The Little Rock School District earlier this year requested proposals for use of its Woodruff and Franklin schools after Poore recommended that three schools in the district be closed in the coming 2017-18 school year and a fourth -- Wilson Elementary -- be repurposed as an alternative learning center. Shuttering or changing the use of the schools is projected to save $3.8 million as the district attempts to prune $11 million from its budget for the coming school year.

The cuts are being made in preparation for the end of $37.3 million a year in state desegregation aid after the 2017-18 school year and because of reduced state funding due to declines in student enrollment.

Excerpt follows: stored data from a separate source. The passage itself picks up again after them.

First-principles data

compound & space group & case & functional & remark & result & experiment \\
\hline
Bi2InSbTe6 & - & neutral Bi vacancy (site 1 of 2) in a sheet, 20-atom cell & PBEsol+D3(BJ) & - & calculated maximum bandgap in the neighbourhood of the Fermi energy 0.414 eV; calculated E$_{gap}$ (HOMO-LUMO) 0.000 eV & - \\
NaH & I4/mmm & Sr atom occupying a Na lattice site, 1-in-16 doping, with +1% equibiaxial strain parallel to (001) & HSE06 hybrid DFT & - & calculated maximum bandgap in the neighbourhood of the Fermi energy 4.022 eV; calculated E$_{gap}$ (HOMO-LUMO) 0.000 eV & - \\
demicheleite-(Br) (BiSBr) & - & Pb atom occupying a Bi lattice site, 1 out of 8 & r2SCAN+rVV10 & - & calculated maximum bandgap in the neighbourhood of the Fermi energy 2.150 eV; calculated E$_{gap}$ (HOMO-LUMO) 0.000 eV & undoped BiSBr (Pnma): band gap 1.95 eV (experimental value quoted from Springer Materials) \\
ZrTi$_{3}$O$_{8}$ & Pm & - & LAK & - & calculated maximum bandgap in the neighbourhood of the Fermi energy 3.533 eV; calculated E$_{gap}$ (HOMO-LUMO) 3.533 eV & - \\
GeBi$_{4}$Te$_{7}$ & P-3m1 & - & r2SCAN meta-GGA & - & calculated maximum bandgap in the neighbourhood of the Fermi energy 0.628 eV; calculated E$_{gap}$ (HOMO-LUMO) 0.628 eV & band gap 0.22 eV (0 K, intrinsic conductivity against temperature) \\
GaAl$_{3}$N$_{4}$ & Pmc2$_{1}$ & Zn atom occupying an Al lattice site (site 1 of 3), 1 out of 12 & PBEsol0 & - & calculated maximum bandgap in the neighbourhood of the Fermi energy 3.535 eV; calculated E$_{gap}$ (HOMO-LUMO) 0.000 eV; total spin moment m$_{s}$ of the cell 1 Bohr magnetons; maximum local spin moment 0.288 Bohr magnetons & Al0.75Ga0.25N (alloy, wurtzite, P63mc): band gap 5.25 eV (film, 300 K, deep-UV photoluminescence) \\
InGaAl2O6 & Cm & Cd substituting for In, 25% Cd & HSEsol & - & calculated maximum bandgap in the neighbourhood of the Fermi energy 3.307 eV; calculated E$_{gap}$ (HOMO-LUMO) 0.375 eV; total spin moment m$_{s}$ of the cell 1 Bohr magnetons; maximum local spin moment 0.246 Bohr magnetons & - \\
Mo$_{2}$STe$_{3}$ & P3m1 & - & HSE06 hybrid DFT & - & calculated maximum bandgap in the neighbourhood of the Fermi energy 0.697 eV; calculated E$_{gap}$ (HOMO-LUMO) 0.697 eV & - \\
WMoS3Se & P3m1 & - & LAK & - & calculated maximum bandgap in the neighbourhood of the Fermi energy 0.942 eV; calculated E$_{gap}$ (HOMO-LUMO) 0.942 eV & - \\
GeSi2 & Imm2 & - & DFT-LDA & doubtful: the k-points may have missed a band edge, or a crossing of bands & calculated maximum bandgap in the neighbourhood of the Fermi energy 0.546 eV; calculated E$_{gap}$ (HOMO-LUMO) 0.546 eV & - \\
MnS & R-3m & Cd substituting for Mn, 1 in 14 & GGA-PBE & - & calculated maximum bandgap in the neighbourhood of the Fermi energy 0.772 eV; calculated E$_{gap}$ (HOMO-LUMO) 0.772 eV & - \\
beta-Si3N4 & P63/m & C substituting for N (site 1 of 2), 1 in 16 & PBE0 & doubtful & calculated maximum bandgap in the neighbourhood of the Fermi energy 2.572 eV & undoped Si3N4 (amorphous): band gap 5.0 eV (298 K) \\
InAlN$_{2}$ & P3m1 & S atom occupying a N lattice site (site 2 of 6), 1 out of 18 & optB88-vdW & - & calculated maximum bandgap in the neighbourhood of the Fermi energy 0.359 eV; calculated E$_{gap}$ (HOMO-LUMO) 0.000 eV & Al0.5In0.5N (alloy, wurtzite, P63mc): optical gap 2.56 eV (film, sputtered on sapphire, degenerate n-type 10^20-10^21 cm-3, Burstein-Moss shifted) \\
α-Ge$_{3}$N$_{4}$ & - & neutral Ge vacancy (site 2 of 2), 28-atom simulation cell & PBE+D3(BJ) & - & calculated maximum bandgap in the neighbourhood of the Fermi energy 1.409 eV; calculated E$_{gap}$ (HOMO-LUMO) 0.000 eV & - \\
NaTlO$_{2}$ & R-3m & In atom occupying a Tl lattice site, 1 out of 7 & HSE06@PBE & - & calculated maximum bandgap in the neighbourhood of the Fermi energy 1.927 eV; calculated E$_{gap}$ (HOMO-LUMO) 1.927 eV & - \\
SnSSe & P3m1 & neutral S vacancy (site 4 of 4), 36-atom simulation cell & PBE0@PBE & - & calculated maximum bandgap in the neighbourhood of the Fermi energy 1.737 eV; calculated E$_{gap}$ (HOMO-LUMO) 1.737 eV & SnSSe (alloy, P-3m1): band gap 1.59 eV (nanostructure, diffuse reflectance) \\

Calculated properties

* ordered AlSb0.5P0.5 (R3m), (11-20) slab, 8.2 Å film: PBE (remark: doubtful: it includes the strain energy of another functional's geometry) γ_surf 0.56 J m⁻²
* CdZnTe2 (R3m): r²SCAN calculated max. energy gap near E_F 1.114 eV, calculated HOMO-LUMO gap 1.114 eV
* beta-PbO (Pbcm): r2SCAN+rVV10 calculated E_g^dir 2.514 eV [observed: PbO (P4/nmm): smallest direct gap = 2.84 eV (300 K, optical absorption)]
* InGa4AlN6 (P3m1), neutral N vacancy (site 2 of 6), 36-atom cell: PBEsol+D3 (remark: doubtful) net μ_spin per cell 0.125 μB, largest on-site spin moment 0.024 μB
* ordered Sc0.75In0.25N (I4/mmm), neutral indium antisite on the scandium site (site 1 of 2), 40-atom cell: HSE06+D3(BJ) calculated max. energy gap near E_F 1.919 eV, calculated HOMO-LUMO gap 1.919 eV
* AlIn2GaAs2Sb2 (Pmm2), neutral aluminum antisite on the indium site, 32-atom cell, from the pure elements: PET-MAD-S 1.6 (machine-learned potential) formation enthalpy -0.24 eV
* InGaNSb (Cm), two-dimensional crystal, 2 layers: rVV10 average DOS within approximately ±0.2 eV of the Fermi level 0.255 states/eV per atom
* tetragonal Sr2MgWO6, (100) slab, 5.6 Å film: LDA (remark: doubtful: it includes the strain energy of another functional's geometry) γ_surf 1.43 J m⁻²
* TaWMo2Se8 (Pmm2), neutral molybdenum monovacancy (site 2 of 2), 24-atom cell, from the pure elements: LDA (remark: doubtful: it includes the strain energy of another functional's geometry) formation enthalpy 5.23 eV
* ZnSiO3 (C2/m): LDA (remark: doubtful: it includes the strain energy of another functional's geometry) formation enthalpy -2.58 eV atom⁻¹ [observed: ZnSiO3 (phase not stated): formation enthalpy = -1232 kJ/mol (298 K)]
* ordered Ta0.5Nb0.5C (P4/mmm): SCAN average DOS within approximately ±0.4 eV of the Fermi level 0.325 states/eV per atom
* BiInSb2Te6 (Imm2), neutral tellurium monovacancy (site 6 of 6), 30-atom cell, from the pure elements: PBE formation enthalpy -0.21 eV
* ordered MoS0.5Se1.5 (Cm), two-dimensional crystal, 1 layer: HSE06@PBE calculated E_g^dir 2.073 eV
* AgAl5 (C2/m), gallium dopant on an aluminum site (next to 2 Ag and 10 Al), 1 in 30: r²SCAN average DOS within approximately ±0.4 eV of the Fermi level 0.331 states/eV per atom
* ZnSiN2 (R3m), (11-20) slab, 7.7 Å film: PW91 calculated bandgap 1.26 eV
* HfSnGe2O8 (I-4), antimony dopant on a germanium site (site 1 of 2), 1 in 8: MACE-MPA-0 (machine-learned potential) substitution energy 0.42 eV
* A15 Cr3Si: PBE length of lattice vector a 4.511 angstrom [observed: a = 4.564 Å (A15, X-ray diffraction)]
* InGaSeTe (R3m): LDA C13 13.18 GPa, C33 32.20 GPa, C44 10.41 GPa, Poisson's ratio from the Hill-averaged bulk and shear moduli 0.255
* BiSbSTe2 (Cm): r2SCAN+rVV10 volume per atom 30.9 Å³/atom
* ordered In0.5Al0.5N (R-3m), neutral indium monovacancy, 28-atom cell: PBE (remark: doubtful: the moment doesn't fit the electron count, so bands are partly filled on this k-mesh) net μ_spin per cell 1.25 μB, largest on-site spin moment 0.096 μB
* C54 TiSi2 (Fddd), (001) slab, 10.7 Å film: LDA average DOS within approximately ±0.2 eV of the Fermi level 0.538 states/eV per atom
* MgCdCl2Br2 (Cm): RPBE+D3 conduction-band effective mass 0.41 mₑ
* AgCuIn4 (I422), Pt substituting for Ag, 1 in 4: PBEsol length of lattice vector a 6.709 angstrom, c lattice constant 5.392 angstrom, average distance from the dopant site to its 10 nearest neighbors 2.795 angstrom, relative change in mean atomic volume -1.222 %
* ε-W2C, neutral tungsten interstitial, 27-atom cell, C-rich: MS2 (remark: doubtful: it includes the strain energy of another functional's geometry) formation enthalpy 5.57 eV
* TiSnS4 (P2/m), two-dimensional crystal, 1 layer: PBE+D3(BJ) cleavage energy 0.40 J m⁻²
* ZnPS3 (C2/m), two-dimensional crystal, 2 layers: GLLB-SC conduction-band effective mass 0.27 mₑ
* Sc2InAl2N5 (C2/m): PBE shortest interatomic distance 2.069 angstrom
* YInTeSe (R3m), (11-20) slab, 4.2 Å film: HSE06 electron affinity χ 3.01 eV
* CuPt-ordered InAs0.5Sb0.5, (11-20) slab, 6.8 Å film: HSE06 ionisation energy 5.11 eV
* thortveitite-type Cd2As2O7, (110) slab, 5.6 Å film: PBE calculated E_g^dir 2.100 eV
* zinc-blende ZnS (F-43m), (110) surface, 5.7 Å film: PBE+D3(BJ) ionisation energy 6.01 eV [observed: ionisation energy = 7.5 eV ((110) face, photoemission)]
* TiVP2Te6 (C2), two-dimensional crystal, 1 layer: LDA average DOS within approximately ±0.2 eV of the Fermi level 0.878 states/eV per atom, spin polarisation near the Fermi level 40.04 %, largest on-site spin moment 2.015 μB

A public forum will be held at 6 p.m. today at Franklin Elementary, 1701 S. Harrison, on proposals made for acquisition and use of that campus.

Poore told the Woodruff audience that advisory groups, made up of representatives of the neighborhood associations, will review the written comments people make about the school use proposals. Ultimately Poore will make recommendations to Arkansas Education Commissioner Johnny Key, who acts as the school board in the state-controlled Little Rock school system.

The availability of the two school properties comes at a time when the Arkansas Legislature has just passed Act 542 of 2017, which grants public charter schools located in a district a stronger right-of-first-access to unused or underused traditional public school facilities.

Poore said the law -- which he lobbied against -- will not take effect until February 2018, giving the district time to find uses for vacant campuses.

Toyne, the Florida developer, promised the audience Tuesday that he would not permit Woodruff to become a charter school should he become the owner of the site.